From homemade kung fu flicks to psychic advisors, little old ladies and dorky DJ’s, the community airwaves once had an eclectic edge now nearly vanished from Calgary’s social consciousness. However, good luck finding this footage on YouTube. In 1998, Rogers dumped 30 years of community TV tapes in the trash. Here’s a sample of this lost community TV heritage:

Metal Man — a cross between Beavis and Butt-head and Wayne’s World, Steve Pheby and one of his buddies reviewed records and show cover art between clips of Ozzy or Motor Head videos and anything else worthy of a good head-bashing in the early ’80s.

FM Moving Pictures — A wealth of alternative music information from the late ’70s to early ’80s, Mike Bezeg and Calgary Herald music critic James Muretich reviewed, for e.g., the latest Joy Division record, between clips of Nash the Slash, Iggy Pop and other musical acts passing through town.

The DJ Call In — request a song, dedicate it to your honey and watch this dorky dude with longish hair and tinted aviator glasses play KC and the Sunshine Band as song titles and dedications scroll along the bottom of the screen: “Jeff says high to Kimberly in Bonavista.”

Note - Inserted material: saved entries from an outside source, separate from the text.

Rb2CuP (Cmcm)

Rb2CuP was modelled from Na2AgP (Cmcm; itself a constructed crystal) by replacing Na by Rb, then replacing Ag by Cu.

Method
VASP relaxed the cell in HSE06, with PBE PAW potentials (P, Cu, Rb_sv), a 500 eV cutoff, Gaussian smearing of 0.02 eV, 25% exact exchange screened at 0.2 1/Å, and energies, forces and stresses corrected to twice the k-points along each axis by r2SCAN's change. That geometry also served for MS-B86bl (VASP). A copy was also relaxed with r2SCAN (VASP) and the machine-learned potential PET-OMAD-S.

Computing times, on virtual CPUs of a shared Intel Xeon server
Method | k-points | One run
HSE06 (VASP) | 3×3×3 | 5.8 min on 6 CPUs
r2SCAN (VASP) | 4×4×4 | 6.3 min on 2 CPUs
MS-B86bl (VASP) | 4×4×4 | 11 min on 1 CPU
mBJ (VASP) | 4×4×4 | 23 min on 1 CPU
M08-HX (VASP) | 2×2×2 | 6 min on 1 CPU
PET-OMAD-S | n/a | under 1 s on 1 CPU
One run is the wall time to compute the 8-atom cell from scratch, at fixed geometry with those k-points, plus any analysis of its bands, orbitals and charges, which differs between methods. Semilocal runs correct the energies, forces and stresses of HSE06 (VASP) for a coarse k-mesh, and a single run's time leaves them out.

The formation energy's elemental references include orthorhombic P. MS-B86bl is a meta-GGA “made simple”, meant for molecules on metals. MS-B86bl typically makes a semiconductor's gap 0.8 eV too narrow. The HSE06 k-mesh is coarse, which can put its gap about 0.05 eV off.

Structure
Orthorhombic, Cmcm (No. 63), with a = 10.402 Å, b = 7.530 Å, c = 6.082 Å
Rb 8g (0.1674, 0.353, 1/4)
P 4c (0, 0.220, 3/4)
Cu 4a (0, 0, 0)

Properties
Property | Method and value
Band gap (eV) | HSE06 gives 1.86, r2SCAN gives 1.37, MS-B86bl gives 1.37
Formation energy (eV/atom) | HSE06 gives −0.339, r2SCAN gives −0.395, PET-OMAD-S gives −0.276
Volume per atom (Å³) | HSE06 gives 29.77, r2SCAN gives 29.24, PET-OMAD-S gives 28.26
Harmonic-mean electron mass (m_e) | r2SCAN gives 0.441
Harmonic-mean hole mass (m_e) | r2SCAN gives 1.77

In HSE06 the gap is direct; the valence edge is mainly P p and Cu d. M08-HX typically makes a semiconductor's gap 2.1 eV too wide. The hybrid M08-HX in the program VASP disagrees on the band gap, giving 3.35 eV. Local-orbital PBEsol in the program SIESTA disagrees on the harmonic-mean electron mass, giving 0.286 m_e.

Stability
At 0 K, PET-OMAD-S finds almost no stiffness against one strain.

Computed properties of WIr2Ni (I4/mmm)

WIr2Ni was derived from WCo2Ni (I4/mmm) by replacing Co by Ir.

The geometry is from r2SCAN (our DFT code, 500 eV cutoff) under symmetry constraints. Values from the hybrid HSE06 (our DFT code) and PBEsol (our DFT code) follow a separate relaxation.

Computing times, on virtual CPUs of a shared AMD EPYC server
Method | k-points | One run
r2SCAN (our DFT code) | 15×15×15 | 62 s on 1 CPU
r2SCAN (VASP) | 15×15×15 | not given
PBEsol (our DFT code) | 15×15×15 | 44 s on 1 CPU
SCAN (VASP) | 15×15×15 | not given
HSE06 (our DFT code) | 12×12×12 | 37 s on 8 CPUs
HISS (our DFT code) | 12×12×12 | 33 s on 8 CPUs
RPA@r2SCAN (VASP) | n/a | not given
One run is the wall time to compute the 4-atom cell from scratch, at fixed geometry with those k-points, plus any analysis of its bands, orbitals and charges, which differs between methods. The RPA's time for a cell covers about twenty starts of its program, on the primitive cell and several k-meshes, which count as one run.

The properties listed below are for a state with no moment on Ni. HSE06 tends to make a metal's bands too wide and its moments too large, so a GGA is often nearer to measurement. The density of states is a broadened average over interpolated bands, and can be 20% or more from the value at the Fermi level itself.

Property | r2SCAN | HSE06 | PBEsol
Formation energy (eV/atom) | −0.246 | −0.247 | −0.248
Volume per atom (Å³) | 13.71 | 13.57 | 13.56
Bulk modulus (GPa) | n/a | n/a | 343
Density of states at E_F (states/eV per atom) | 0.86 | 0.54 | 0.89
Shear modulus (GPa) | n/a | n/a | 163
Debye temperature from elasticity (K) | n/a | n/a | 407

It has no band gap in r2SCAN, and the states at the Fermi level are mainly Ir d and Ni d. It has none in HSE06 or HISS either. The machine-learned potential SevenNet-0 disagrees on the shear modulus, giving 75 GPa. VdW-DF2 in the program VASP disagrees on the volume per atom, giving 15.09 Å³.

At 0 K, r2SCAN finds no imaginary vibration at the zone centre. The RPA's numerical error is about 5 meV per atom in a crystal with a clear gap and 15 in one without, or at times three times that, so it doesn't resolve smaller differences. Its formation energies count from magnetic elements whose own energies can be 0.1 to 0.2 eV per atom off. In RPA@r2SCAN (VASP), at the r2SCAN geometry, this crystal's formation energy from the elements is −0.234 eV/atom.

The crystal is tetragonal (I4/mmm). Its primitive cell in JSON:
{"lattice_angstrom": [[-1.927, 1.927, 3.691], [1.927, -1.927, 3.691], [1.927, 1.927, -3.691]], "species": ["Ir", "Ir", "Ni", "W"], "fractional": [[0.75, 0.25, 0.5], [0.25, 0.75, 0.5], [0.5, 0.5, 0.0], [0.0, 0.0, 0.0]]}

Tetragonal PdRh3Ni4As2P2 from first principles

PdRh3Ni4As2P2 was modelled from Rh2Ni2AsP (P4mm) by replacing 25% of the Rh by Pd in an ordered pattern.

The geometry is from PBEsol (420 eV cutoff) under symmetry constraints. Values from the machine-learned potential PET-OMat-S follow a separate relaxation.

Computing times, on virtual CPUs of a shared Intel Xeon server
Method | k-points | One run
PBEsol | 7×7×7 | 2.3 min on 1 CPU
r2SCAN | 7×7×7 | 2.4 min on 1 CPU
PET-OMat-S | n/a | under 1 s on 1 CPU
PBEsol+DMFT (w2dynamics) | 8×8×8 | not given
One run is the wall time to compute the 12-atom cell from scratch, at fixed geometry with those k-points, plus any analysis of its bands, orbitals and charges, which differs between methods. DMFT's k-points and times are for primitive cells, which can have fewer atoms, and one run covers its bands and all the iterations of its loop.

The properties listed below are for a state with no moment on Ni. The formation energy's elemental references include orthorhombic P. The density of states is a broadened average over interpolated bands, and can be 20% or more from the value at the Fermi level itself.

data_PdRh3Ni4As2P2
_symmetry_space_group_name_H-M 'I4mm'
_symmetry_Int_Tables_number 107
_cell_length_a 4.996
_cell_length_b 4.996
_cell_length_c 11.992
_cell_angle_alpha 90
_cell_angle_beta 90
_cell_angle_gamma 90
loop_
_atom_site_label
_atom_site_fract_x
_atom_site_fract_y
_atom_site_fract_z
P1 0 0.5 0.1164
Ni1 0.2508 0.2508 0.5
As1 0 0 0.3711
As2 0 0 0.8676
Pd1 0 0 0.1731
Rh1 0 0 0.6714
Rh2 0 0.5 0.3036

Property | PBEsol | PET-OMat-S
Formation energy (eV/atom) | −0.550 | −0.490
Volume per atom (Å³) | 12.47 | 12.93
Bulk modulus (GPa) | 219 | 194
Density of states within 0.4 eV of E_F (states/eV per atom) | 0.36 | n/a
Shear modulus (GPa) | 69 | 58
Debye temperature from elasticity (K) | 389 | 359

It has no band gap in PBEsol, and the states at the Fermi level are mainly Ni d and Rh d. Dynamical mean-field theory (PBEsol+DMFT in w2dynamics; U = 8.5 eV and J = 0.93 eV on Ni d; U = 5.1 eV and J = 0.7 eV on Pd d; U = 4.5 eV and J = 0.67 eV on Rh d; a static U of 2 eV on As p and 2 eV on P p) describes the paramagnet at 600 K. Such results depend on U and J, and some true Mott insulators stay metals. The paramagnet is a Fermi liquid. It has a mass enhancement of 1.2 and no large unscreened d moment.

At 0 K, PBEsol finds no imaginary vibration at the zone centre.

Money Talk with the Three Kens — Need some stock tip advice? Three finance professionals — who all happen to be named Ken — dished out weekly stock-tip advice during the mid to late ’90s.

Crooks Corner — A talk show hosted by Andy Crooks, a lawyer and entrepreneur, chatting about the latest hot button political topics like native land issues in the mid to late 90’s.

Talk of the Town — Still an active community TV member, Lillian Lynn hosted a variety of news magazine shows for 20 years before Shaw shut down its community TV channel in 1997.

Lynn and Company — Filmed on location at local schools and featuring kids performing acts of their own devising, this talent show opened with Lynn telling a story and ended with a performance by a children’s entertainer.

Unleashed — A comedy show hosted by hilarious Ruth Ferguson, who would perform skits involving ostrich farms and sumo-wrestler costumes.